One would think that 'fraud' must be getting under some degree of control after all of this, and insurance companies might once again look forward to a rise in profits that they say have been suffering, and a resulting lowering of insurance rates for the rest of us, right?
Well guess what. According to the New York City Comptroller, already "auto insurance companies are profiting at unprecedented levels from New York drivers who are spending more on insurance premiums while the industry pays out less in claims". In New York, earned premiums have gone up $2.3 billion in five years while losses have dropped 20% in that same time.
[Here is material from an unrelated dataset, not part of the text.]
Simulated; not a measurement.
{"formula": "Co6Al5Si", "space_group": "Cmmm", "property": "magnetic moments under pressure", "method": {"name": "r²SCAN, from cells of slightly less and more volume with the shape and atoms relaxed, at 0 K", "program": "dft", "known_error": "In our tests of r²SCAN on three strongly magnetic metals, the net moment's fall with pressure was within 12% of the measured one in two of them, but three times too small in YFe₂, and in 29 crystals whose d ln m/d ln V was 1 or more, another meta-GGA found no magnetic order in half, and typically differed by a factor of two in the rest."}, "notes": ["The remaining notes are on the crystal's structure and ground state.", "r²SCAN can give a metal moments that are too large, or that the real one lacks, and can choose the wrong order."], "structure": {"cell": {"a": 4.016, "b": 12.056, "c": 5.549}, "sites": [["Co", "4k", 0, 0, 0.2591], ["Co", "8n", 0, 0.3372, 0.2541], ["Al", "2b", 0.5, 0, 0], ["Al", "4i", 0, 0.1672, 0], ["Al", "4j", 0, 0.169, 0.5], ["Si", "2c", 0.5, 0, 0.5]], "relaxed_in": "r²SCAN", "starting_structure": "a calculated one from the Alexandria database"}, "values": {"log_moment_slope_with_log_volume": 2.21, "hydrostatic_bulk_modulus_GPa": 192}, "ground_state": {"method": "r²SCAN", "program": "dft", "energy_above_hull_meV_per_atom": 0, "magnetic_order": "antiferromagnetic"}, "notes_on_the_results": {"notes": ["With 2% less and more volume (steps of 0.02 in ln V), and the shape and atoms relaxed, in the same magnetic order, the pressure changes by +4.02 and −3.67 GPa, which is a bulk modulus of 192 GPa. Each 1% of volume changes a by 0.35%, b by 0.35% and c by 0.30%.", "The integral of the spin density's size, which is 0.40 μB per atom, changes by −4.35% when squeezed and by +4.51% when stretched, so d ln m/d ln V is 2.21."]}, "run_times": {"this_property": ["r²SCAN relaxation in a fixed cell, 6 runs (12 atoms, 648 k-points, spin-polarised): from 26 s (1 step) to 69 s (4 steps) on 16 vCPUs (AMD EPYC), summing to 4.8 min."]}}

Nationally, while losses did increase by 12.9%, premiums went up 33.8%! Loss ratios - that portion of the premium dollar that goes to paying claims, as opposed to operating expenses and profits - are at their most favorable point in years for the carriers: maybe the best ever.
In New York this translates to insurance rates to the consumer being roughly 15% higher than they need to be to turn a respectable profit and still meet all obligations to policyholders. (Nation-wide, that percentage is probably a wee bit less in order to be on the "up and up".)
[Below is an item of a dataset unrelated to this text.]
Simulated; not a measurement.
{"series": "On HfF₄(100) with one added HfF₄ unit, one Hf atom takes 4 of an anionic ligand in exchange for the surface's halide", "what_changes": "the ligand", "about": "These values are gathered from the members' own records, and the series may have further members that aren't given here. A pair of members is compared in the methods that have both. The methods disagree on it if two put it in opposite orders, each by more than any stated margin, and it's otherwise too close to tell if one is within that margin. Signs are counted likewise. A percentage is null where the mean size is within the margin. Agreement between methods doesn't show that they're right.", "quantities": [{"quantity": "the energy to take up the last ligand from its acid, in eV", "methods_and_checks": ["A model of a step in thermal atomic layer etching. Materials and reagents are varied systematically, so this pair needn't be a known or workable etch. Each value is the energy of its equation's right side less the left, so a large positive one is a very unfavourable step. What isn't in square brackets is a gas. Each gas is the one written molecule, though some would condense or form dimers, as those of Al and Ga do strongly. Plane-wave PAW DFT, with no zero-point terms. Learned potentials proposed the structures, r²SCAN+rVV10 converged them, and any other method is a single point on those. RPBE has no dispersion term, so can put a state that dispersion binds, as it does a large adsorbed molecule, far too high. This sort missed our check against the temperatures at which chlorosilanes and TiCl₄ begin to etch fluoride powders, which tests only an order. Over 17 cases, the energy of an atom's whole removal from one flat face in r²SCAN+rVV10 put 28 of 38 like pairs (74%) in the measured order, where the mark was 75% and chance gives 50%. Those cases rest on seven slabs, and no other ligand or sort of surface was tested. With two or more ligands on the atom, one search alone can miss a far lower form. On matching slabs of Hf and Zr compounds, its summed uptakes agreed within about 0.2 eV for one ligand, but with more they differed by 0.6 to 1.5 eV in 10 of 38 pairs. With a deeper search on both, 10 of 64 pairs still differed by 0.5 to 3.0 eV."], "members": [{"member": "CH₃", "note": "One of its states wasn't found as a sound minimum, though it may have one."}, {"member": "Cl", "note": "[Hf with 3 Cl] + HCl → [Hf with 4 Cl] + HF. With 4 Cl, a ligand is mainly bonded to a neighbouring Hf atom.", "r²SCAN+rVV10": 0.42, "HSE06-D3(BJ)": 0.28, "rev-vdW-DF2": 0.34, "RPBE": 0.38, "ωB97M-V": 0.36}, {"member": "acac", "note": "[Hf with 3 acac] + Hacac → [Hf with 4 acac] + HF. With 4 acac, the Hf atom has moved 2.5 Å from its site, and is already partly removed. With 4 acac, a ligand is mainly bonded to a neighbouring Hf atom. acac is acetylacetonate. By a learned potential, the surface with 4 acac on its Hf atom and 4 F fewer is metastable by about 0.4 eV. Its own record lists a doubt.", "r²SCAN+rVV10": 0.8, "HSE06-D3(BJ)": 0.78, "rev-vdW-DF2": 0.68, "RPBE": 1.3, "ωB97M-V": 0.66}, {"member": "hfac", "note": "[Hf with 3 hfac] + Hhfac → [Hf with 4 hfac] + HF. With 4 hfac, the Hf atom has moved 3.1 Å from its site, and is already partly removed. hfac is hexafluoroacetylacetonate. By a learned potential, the surface with 3 hfac on its Hf atom and 3 F fewer is metastable by about 0.4 eV. Its own record lists a doubt.", "r²SCAN+rVV10": 0.2, "HSE06-D3(BJ)": 0.24, "rev-vdW-DF2": 0.14, "RPBE": 0.48,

Nevertheless, when it comes to that tiny percentage of claimants who do try and steal from insurance companies by filing phony claims, they need to be rooted out and punished, and forced to pay back all of the monies they illegally obtain.
But they are not responsible for the real institutional "fraud" here. They are, in the end, a few grains of sand on the beach. The 'fraud' done TO insurance companies is almost laughably insignificant by any measure when compared to the 'fraud' committed BY insurance companies. The sooner we all realize this, the sooner we will all get lower rates, better coverage, a freer market, more protection and a return to a legal system that is on a truly level playing field once again.
It's getting so obvious, even a cave-man could see it!